> [To do]: List every distinct email address found in the patch thread below about hmm_range_fault(), giving each one once, in order of first appearance.
BEGIN Selected extract
If hmm_range_fault() is called with the HMM_PFN_REQ_FAULT flag and a device private PTE is found, the hmm_range::dev_private_owner page is used to determine if the device private page should not be faulted in. However, if the device private page is not owned by the caller, hmm_range_fault() returns an error instead of calling migrate_to_ram() to fault in the page.
Cc: stable@vger.kernel.org Fixes: 76612d6ce4cc ("mm/hmm: reorganize how !pte_present is handled in hmm_vma_handle_pte()") Signed-off-by: Ralph Campbell rcampbell@nvidia.com Reported-by: Felix Kuehling felix.kuehling@amd.com --- mm/hmm.c | 3 +++ 1 file changed, 3 insertions(+)
diff --git a/mm/hmm.c b/mm/hmm.c index 3fd3242c5e50..7db2b29bdc85 100644 --- a/mm/hmm.c +++ b/mm/hmm.c @@ -273,6 +273,9 @@ static int hmm_vma_handle_pte(struct mm_walk *walk, unsigned long addr, if (!non_swap_entry(entry)) goto fault;
+ if (is_device_private_entry(entry)) + goto fault; + if (is_device_exclusive_entry(entry)) goto fault;
On Fri, Jul 22, 2022 at 03:56:32PM -0700, Ralph Campbell wrote:
If hmm_range_fault() is called with the HMM_PFN_REQ_FAULT flag and a device private PTE is found, the hmm_range::dev_private_owner page is used to determine if the device private page should not be faulted in. However, if the device private page is not owned by the caller, hmm_range_fault() returns an error instead of calling migrate_to_ram() to fault in the page.
Cc: stable@vger.kernel.org Fixes: 76612d6ce4cc ("mm/hmm: reorganize how !pte_present is handled in hmm_vma_handle_pte()") Signed-off-by: Ralph Campbell rcampbell@nvidia.com Reported-by: Felix Kuehling felix.kuehling@amd.com
mm/hmm.c | 3 +++ 1 file changed, 3 insertions(+)
Should we have a test for this ?
Reviewed-by: Jason Gunthorpe jgg@nvidia.com
Jason
On 7/23/22 06:32, Jason Gunthorpe wrote:
On Fri, Jul 22, 2022 at 03:56:32PM -0700, Ralph Campbell wrote:
If hmm_range_fault() is called with the HMM_PFN_REQ_FAULT flag and a device private PTE is found, the hmm_range::dev_private_owner page is used to determine if the device private page should not be faulted in. However, if the device private page is not owned by the caller, hmm_range_fault() returns an error instead of calling migrate_to_ram() to fault in the page.
Cc: stable@vger.kernel.org Fixes: 76612d6ce4cc ("mm/hmm: reorganize how !pte_present is handled in hmm_vma_handle_pte()") Signed-off-by: Ralph Campbell rcampbell@nvidia.com Reported-by: Felix Kuehling felix.kuehling@amd.com
mm/hmm.c | 3 +++ 1 file changed, 3 insertions(+)
END Selected extract
BEGIN Input data
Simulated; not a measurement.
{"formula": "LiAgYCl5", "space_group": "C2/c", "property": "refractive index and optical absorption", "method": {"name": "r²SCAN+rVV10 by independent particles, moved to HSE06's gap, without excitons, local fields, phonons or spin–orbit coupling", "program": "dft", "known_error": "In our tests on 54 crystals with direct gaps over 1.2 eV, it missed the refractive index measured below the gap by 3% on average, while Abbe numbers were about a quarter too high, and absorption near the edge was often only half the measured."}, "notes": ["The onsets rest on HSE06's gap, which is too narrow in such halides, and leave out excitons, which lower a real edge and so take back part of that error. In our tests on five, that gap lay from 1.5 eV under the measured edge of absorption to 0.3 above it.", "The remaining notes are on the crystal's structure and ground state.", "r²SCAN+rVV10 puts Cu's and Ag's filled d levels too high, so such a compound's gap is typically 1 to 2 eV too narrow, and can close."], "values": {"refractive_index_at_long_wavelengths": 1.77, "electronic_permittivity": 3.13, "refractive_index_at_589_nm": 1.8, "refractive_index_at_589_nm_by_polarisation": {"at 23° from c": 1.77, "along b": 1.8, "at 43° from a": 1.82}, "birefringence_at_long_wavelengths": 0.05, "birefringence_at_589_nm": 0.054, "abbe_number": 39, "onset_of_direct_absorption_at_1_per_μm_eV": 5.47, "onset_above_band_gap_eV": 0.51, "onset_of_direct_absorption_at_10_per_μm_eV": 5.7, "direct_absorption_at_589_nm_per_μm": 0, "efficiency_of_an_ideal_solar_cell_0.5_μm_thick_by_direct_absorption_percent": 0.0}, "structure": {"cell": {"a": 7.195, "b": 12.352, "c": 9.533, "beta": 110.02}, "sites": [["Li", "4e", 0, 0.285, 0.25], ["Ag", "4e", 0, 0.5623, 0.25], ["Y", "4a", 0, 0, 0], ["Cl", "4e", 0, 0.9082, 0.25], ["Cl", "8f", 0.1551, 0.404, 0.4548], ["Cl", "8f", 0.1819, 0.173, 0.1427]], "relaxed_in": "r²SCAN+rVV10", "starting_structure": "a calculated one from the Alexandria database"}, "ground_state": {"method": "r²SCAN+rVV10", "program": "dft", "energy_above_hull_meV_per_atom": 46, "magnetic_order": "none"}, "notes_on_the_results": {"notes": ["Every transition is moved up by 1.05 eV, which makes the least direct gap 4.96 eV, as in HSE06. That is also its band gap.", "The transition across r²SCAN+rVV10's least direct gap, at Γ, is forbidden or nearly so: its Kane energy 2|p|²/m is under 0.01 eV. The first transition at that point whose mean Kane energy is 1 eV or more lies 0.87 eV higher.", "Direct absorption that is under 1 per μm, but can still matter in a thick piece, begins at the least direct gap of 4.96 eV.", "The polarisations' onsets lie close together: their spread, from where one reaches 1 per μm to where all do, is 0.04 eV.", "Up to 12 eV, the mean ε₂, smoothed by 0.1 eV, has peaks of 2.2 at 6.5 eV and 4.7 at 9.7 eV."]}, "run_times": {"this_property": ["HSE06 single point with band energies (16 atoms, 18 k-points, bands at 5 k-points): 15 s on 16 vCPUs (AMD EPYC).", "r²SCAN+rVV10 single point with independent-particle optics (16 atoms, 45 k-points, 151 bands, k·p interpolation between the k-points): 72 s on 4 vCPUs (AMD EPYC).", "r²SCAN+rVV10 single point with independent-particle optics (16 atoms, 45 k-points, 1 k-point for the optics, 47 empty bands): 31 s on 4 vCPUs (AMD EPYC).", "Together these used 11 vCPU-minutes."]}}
END Input data
> [Answer to this problem]:
stable@vger.kernel.org
rcampbell@nvidia.com
felix.kuehling@amd.com
jgg@nvidia.com